According to the text on obtaining video file moderation task results, how many calls per second can each account make to this operation before throttling is triggered?

Top of Selected excerpt

Obtain video file moderation task results

API description

API operation: VideoModerationResult. This operation retrieves the results of a video file moderation task.

Billing information: This API operation is not billable.
Query timeout: The recommended query interval is 30 seconds. This means you should query the results 30 seconds after you submit the asynchronous detection task. The results are automatically deleted after 24 hours.

QPS limits

The QPS limit for this operation is 100 calls per second per account. If the number of calls per second exceeds this limit, throttling is triggered. This may affect your business. We recommend that you note this limit when you call this operation.

Debugging

Before integration, you can use Alibaba Cloud OpenAPI to debug the VideoModerationResult API online, view sample code and SDK dependency information, and review how to use the API and its parameters.

Request parameters

Name

Type

Required

Example

Description

Service

String

Yes

videoDetection_global

The moderation service type. This must be the same as the service type used to submit the moderation job.

Bottom of Selected excerpt
Top of Record excerpts

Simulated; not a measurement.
{"formula": "La2ZnIrO6", "space_group": "R-3", "property": "effective masses", "method": {"name": "r²SCAN without spin–orbit coupling or phonons, as the bare bands' conductivity masses, averaged over each edge's carriers at 300 K", "program": "The DFT code and BoltzTraP2 26.3.1", "known_error": "Our tests don't cover masses that fail their checks, or that are from a gap under 0.1 eV."}, "notes": ["Carrier masses, by BoltzTraP2 on the DFT code's bands in r²SCAN without spin–orbit coupling, whose gap is 0.08 eV. They are averaged over the carriers in all of a band edge's valleys at 300 K, with one relaxation time, and over magnetic domains. Below, k is in the reciprocal axes of the conventional cell. The figures in these notes are only a guide, and aren't given as values.", "The remaining notes are on the crystal's structure and ground state.", "The magnetic orders were compared without spin–orbit coupling, which is strong on Ir, and can change which is lowest.", "r²SCAN can choose the wrong magnetic order, or give one to a crystal that really has none."], "caution": "Some of these results are doubtful; see the notes after them.", "values": {"electron_mass_mₑ": null, "hole_mass_mₑ": null}, "structure": {"cell": {"a": 5.717, "c": 13.228}, "sites": [["La", "6c", 0, 0, 0.2511], ["Zn", "3a", 0, 0, 0], ["Ir", "3b", 0, 0, 0.5], ["O", "18f", 0.0047, 0.4197, 0.2487]], "relaxed_in": "r²SCAN", "starting_structure": "a calculated one from the Alexandria database"}, "ground_state": {"method": "r²SCAN", "program": "dft", "energy_above_hull_meV_per_atom": 25, "magnetic_order": "ferromagnetic", "kind_of_order_is_decided_in_this_method": false}, "notes_on_the_results": {"notes": ["Electrons, whose edge lies at a point near k = (0.36, 0.12, 0.64): 3.03 mₑ in the ab plane and 2.91 along c, with a harmonic mean of 2.99. Their density-of-states mass, that of one band with both spins which would hold as many carriers as all their valleys do, is 2.67 mₑ. At the edge's own wavevector, the next band of its spin lies 3.09 eV higher. Among the states within 0.1 eV of the edge, that vertical distance falls to about 2.66 eV. The other spin's edge lies about 2.21 eV higher.", "Holes, whose edge lies at a point near k = (0.31, 0.44, 0.19): 2.89 mₑ in the ab plane and 2.93 along c, with a harmonic mean of 2.91. Their density-of-states mass, that of one band with both spins which would hold as many carriers as all their valleys do, is 4.17 mₑ. At the edge's own wavevector, the next band of its spin lies 0.45 eV lower. Among the states within 0.1 eV of the edge, that vertical distance falls to about 0.19 eV. The other spin's edge lies about 0.13 eV lower.", "With a gap under 0.1 eV the masses are unsure, since a slight error in the levels could close it, or change a light mass greatly.", "The remaining notes are on the crystal's structure and ground state.", "Another structure of this formula, one from the Materials Project in space group P2_1/c, lies 13 meV per atom below the crystal.", "The magnetic order is undecided, since the lowest states are too close to rank with confidence.", "A distortion to a lower symmetry strains the crystal by up to 0.9% and shifts atoms by up to 0.04 Å, which is averaged out in the structure that is given.", "Without a U, the gap in r²SCAN of a compound with moments on an open d shell can be several times too narrow."]}, "run_times": {"this_property": ["r²SCAN single point with band energies, 6 runs (10 atoms, 9×9×9 k-mesh, spin-polarised): from 28 s (bands at 2 k-points) to 49 s (bands at 320 k-points) on 16 vCPUs (AMD EPYC), summing to 3.6 min.", "BoltzTraP2, band interpolation and Boltzmann transport (10 atoms, 5 bands, 749 irreducible k-points): 17 s on 4 vCPUs (Intel Xeon).", "Together these used 58 vCPU-minutes."]}}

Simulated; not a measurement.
{"formula": "KSr2F6", "space_group": "Immm", "property": "relaxed structure and formation energy", "method": {"name": "r²SCAN", "program": "dft", "known_error": "On oxides and halides in our tests, it missed measured formation enthalpies by 0.07 eV per atom and volumes by 1% on average. Its competing phases and elements may have used any of our builds. Put on one zero, their energies agreed within 0.13 meV per atom in nine of ten, but about one magnetic run in fifty ended in another state."}, "notes": ["A learned potential took the relaxation's first steps, and DFT finished it. No distortion of lower symmetry was looked for, except any that an order of spins or orbitals brings, so the crystal may be unstable against one.", "The hull is built from a list of measured and predicted phases of these elements, in the same method. Most of those were relaxed by a learned potential and then loosely by DFT, which in a few left the potential's cell as it was.", "A label such as F1 counts that element's sites, in the structure's order.", "The formation energy is relative to bcc K, fcc Sr (ferromagnetic in r²SCAN, unlike the real metal; the moments lower that metal by about 8 meV per Sr atom) and F₂ molecules.", "Our list of phases has no other structure of this formula, so none was compared.", "Where the moments lie on non-metals, the gap in r²SCAN can be far narrower than a hybrid functional's.", "r²SCAN can choose the wrong magnetic order, or give one to a crystal that really has none."], "caution": "Some of these results are doubtful; see the notes after them.", "structure": {"cell": {"a": 3.997, "b": 5.881, "c": 13.228}, "sites": [["K", "2a", 0, 0, 0], ["Sr", "4i", 0, 0, 0.3178], ["F", "4h", 0, 0.1666, 0.5], ["F", "8l", 0, 0.2524, 0.1702]], "relaxed_in": "r²SCAN", "before_relaxation": {"source": "a calculated one from the Alexandria database", "space_group": "Immm", "cell": {"a": 4.251, "b": 5.705, "c": 13.25}, "sites": [["K", "2a", 0, 0, 0], ["Sr", "4i", 0, 0, 0.329], ["F", "4h", 0, 0.2076, 0.5], ["F", "8l", 0, 0.258, 0.1752]]}}, "values": {"formation_energy_eV_per_atom": -3.458, "energy_above_hull_meV_per_atom": 51, "cohesive_energy_eV_per_atom": 4.54, "band_gap_eV": 1.01, "gap_is_direct": false, "least_direct_gap_eV": 1.23, "density_g_per_cm3": 3.51, "volume_Å3_per_atom": 17.27, "magnetic_order": "ferromagnetic", "kind_of_order_is_decided_in_this_method": false, "net_moment_μB_per_formula_unit": 1.0, "dimensions_of_bonding": 3, "is_polar": false, "nearest_neighbours_Å": {"F–F": 1.96, "Sr–F": 2.45, "K–F": 2.7}, "neighbours": {"K": "8 F (4 at 2.70 and 4 at 2.80 Å) [distorted KF₈ cube]", "Sr": "8 F (2 at 2.45, 4 at 2.48 and 2 at 2.60 Å) [distorted SrF₈ cube]", "F1": "1 F at 1.96 Å, 2 Sr at 2.60 Å and 2 K at 2.80 Å", "F2": "3 Sr (1 at 2.45 and 2 at 2.48 Å) and 1 K at 2.70 Å"}, "shortest_distances_of_other_pairs_Å": {"Sr–Sr": 3.98, "K–K": 4.0}, "lowest_mixture_of_other_formulas": [{"formula": "SrF2", "space_group": "Fm-3m", "share_of_atoms": 0.667, "formation_energy_eV_per_atom": -4.24, "structure_is_from": "the Materials Project"}, {"formula": "KF2", "space_group": "I4/mmm", "share_of_atoms": 0.333, "formation_energy_eV_per_atom": -2.048, "structure_is_from": "our own calculations"}], "energy_above_that_mixture_meV_per_atom": 51}, "notes_on_the_results": {"notes": ["Another state ties with parallel spins, which are shown by convention.", "The lowest orders that were compared lie within 1 meV per magnetic atom of each other, so in this method the crystal would order only below about 10 K, if at all, unless other pairs of spins couple more strongly.", "Through its 8 F, Sr shares edges with 7 Sr. That count leaves out K.", "The magnetic order is undecided, since the lowest states are too close to rank with confidence.", "The gap depends on the order: in r²SCAN and on the same k-points, another state, with opposed spins and no net moment, has a gap that is 0.10 eV wider.", "The band gap runs from the top of the valence bands at the zone-boundary point k = (0, 0, 1) in the majority spin to the bottom of the conduction bands at the zone-boundary point k = (0, 0.5, 0.5) in the other. The least direct gap within one spin lies at a point near k = (0.12, 0.5, 0.46). Here k is in the reciprocal axes of the conventional cell."]}, "run_times": {"relaxation_and_ground_state": ["The learned potential PET-MAD, first guess at the structure, which DFT may not use (9 atoms): 10 s on 4 vCPUs (AMD EPYC).", "r²SCAN single point, 14 runs: from 8 s (9 atoms, 60 k-points, light settings) to 28 s (9 atoms, 320 k-points, spin-polarised) on 4 vCPUs (Intel Xeon), summing to 3.7 min.", "r²SCAN single point, 2 runs (spin-polarised): 13 s (9 atoms, 432 k-points) and 24 s (18 atoms, 216 k-points) on 16 vCPUs (Intel Xeon).", "r²SCAN relaxation (9 atoms, 243 k-points, spin-polarised, 10 steps): 24 s on 16 vCPUs (Intel Xeon).", "r²SCAN single point (9 atoms, 60 k-points, spin-polarised, light settings): 58 s on 4 vCPUs (Intel Xeon).", "r²SCAN single point with band energies, 3 runs (9 atoms, 432 k-points, spin-polarised): from 10 s (bands at 34 k-points) to 15 s (bands at 42 k-points) on 16 vCPUs (Intel Xeon), summing to 38 s.", "Together these used 46 vCPU-minutes."]}}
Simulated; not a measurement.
{"formula": "Ti2Ni2GaSb", "space_group": "I-42d", "property": "self-trapping of a carrier as a small polaron", "of": {"carrier": "hole"}, "method": {"name": "r²SCAN supercell at one k-point, searched from several distortions in PBEsol, with the carrier's self-interaction avoided by taking its energy from an orbital of the distorted, neutral cell and its forces from a run with a twentieth of it", "program": "VASP 6.6.1, with our DFT code for the permittivities", "known_error": "In 34 cases in oxides and halides, of which only three were free holes, it agreed with measurement on whether a carrier traps itself."}, "notes": ["The values leave out spin–orbit coupling.", "The remaining notes are on the crystal's structure and ground state.", "In an intermetallic compound, boride, carbide or silicide of a transition metal, the gap in r²SCAN can be too wide as well as too narrow."], "values": {"trapping_energy_eV": 0.0}, "structure": {"cell": {"a": 5.783, "c": 11.537}, "sites": [["Ti", "8c", 0, 0, 0.2422], ["Ni", "8d", 0.2453, 0.25, 0.125], ["Ga", "4a", 0, 0, 0], ["Sb", "4b", 0, 0, 0.5]], "relaxed_in": "r²SCAN", "starting_structure": "a calculated one from the Open Quantum Materials Database"}, "ground_state": {"method": "r²SCAN", "program": "our DFT code", "energy_above_hull_meV_per_atom": 0, "magnetic_order": "none"}, "notes_on_the_results": {"notes": ["The supercell has 60 atoms, and its images lie 10.8 Å apart. In that cell, at one mean-value k-point, away from Γ, VASP relaxed three starting distortions with PBEsol, in which none bound the hole, and then the likeliest of them with r²SCAN. In r²SCAN, at that k-point, the undistorted cell's highest filled orbital is 67% on Ti, 22% on Ni and 8% on Ga, counting only what lies within spheres about the atoms.", "No self-trapped hole was found. From the likeliest starting structure it spread too far to count as localised in both functionals, even when the forces that it exerts on the atoms were artificially increased. So the trapping energy is given as 0. A large polaron, wider than the cell, isn't ruled out.", "A starting distortion around a single atom was calculated for Ti, Ni and Ga, and for no other element. A lower state may have been missed, since the starting structures covered not the site of Sb. The ions of Ni are kept low-spin, and the method hasn't been tested on them."]}, "run_times": {"this_property": ["Our DFT code, r²SCAN single point (12 atoms, 75 k-points): 10 s on 4 vCPUs (AMD EPYC).", "Our DFT code, r²SCAN DFPT Γ-point phonons, permittivity and Born charges with their ground state (12 atoms, 200 k-points, further k-points of its own for the field's response): 89 s on 16 vCPUs (AMD EPYC)."]}}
(rev-vdW-DF2 was 50% off, and misses). The worst was four times too high, in a perfect layer that left its fragments no free site, and 3 more layers gave no value. The 10 chances that a precursor reacts at a collision were 4.2 decades off, too high in 8, which misses, and is no better than guessing one value for all (rev-vdW-DF2 was 4.0 decades off, too high in 8, and misses). About half of those references are our estimates from the dose that saturates a face, whereas the calculation is for its best site. The 12 chances that H₂ or CH₄ reacts at a collision with a metal were 1.6 decades off, too high in 12, which passes (rev-vdW-DF2 was 1.0 decades off, too high in 10, and passes). The 43 full layers' densities were 27% off, which misses. On metals the outcome was right for 42 of 43 molecules that react on heating, and 18 of 27 that leave whole, which misses. Another 5 of its slowest cases hadn't ended. No rate was checked for a precursor of Mo, Ru or Hf, on a native oxide, or for any precursor on a layer.", "The layer is one packing in a small periodic cell, on an ideal slab, and a missing molecule repeats in every cell. A real layer has a range of gaps, and boundaries and dirt, and can spread aside to make room. A co-reactant can also change it, as by hydrolysing a silane's remaining ligands. So these numbers don't say whether a real film grows. No barrier in a layer has been checked against a measurement.", "Forty cases on layers were searched again, from another seed and with twice the effort. In r²SCAN+rVV10, 76 bound states moved by 0.06 eV on average (5% of the binding), and three were lower by 0.2 to 0.9 eV. 126 reactions' tops moved by 0.15 eV (13% of their mean distance from the gas's level): 12 were lower by 0.2 to 1.3 eV, and 14 higher by 0.2 to 1.0. So the fastest rate at 250 °C moved over a hundredfold on 17 of 75 faces. Both searches share their potentials and their rules for sites, and can miss the same path.", "Outside the rates, energies are electronic ones, extrapolated to no smearing, with no zero-point, thermal or entropy terms and no spin–orbit coupling. They hold for this slab and coverage, and the slab's size wasn't varied for this case.", "These are calculated steps on ideal slabs, and no forecast of whether or where a film grows, even where the methods agree. A rule that we built on such steps called 22 of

Bottom of Record excerpts

Answer section: 100 calls per second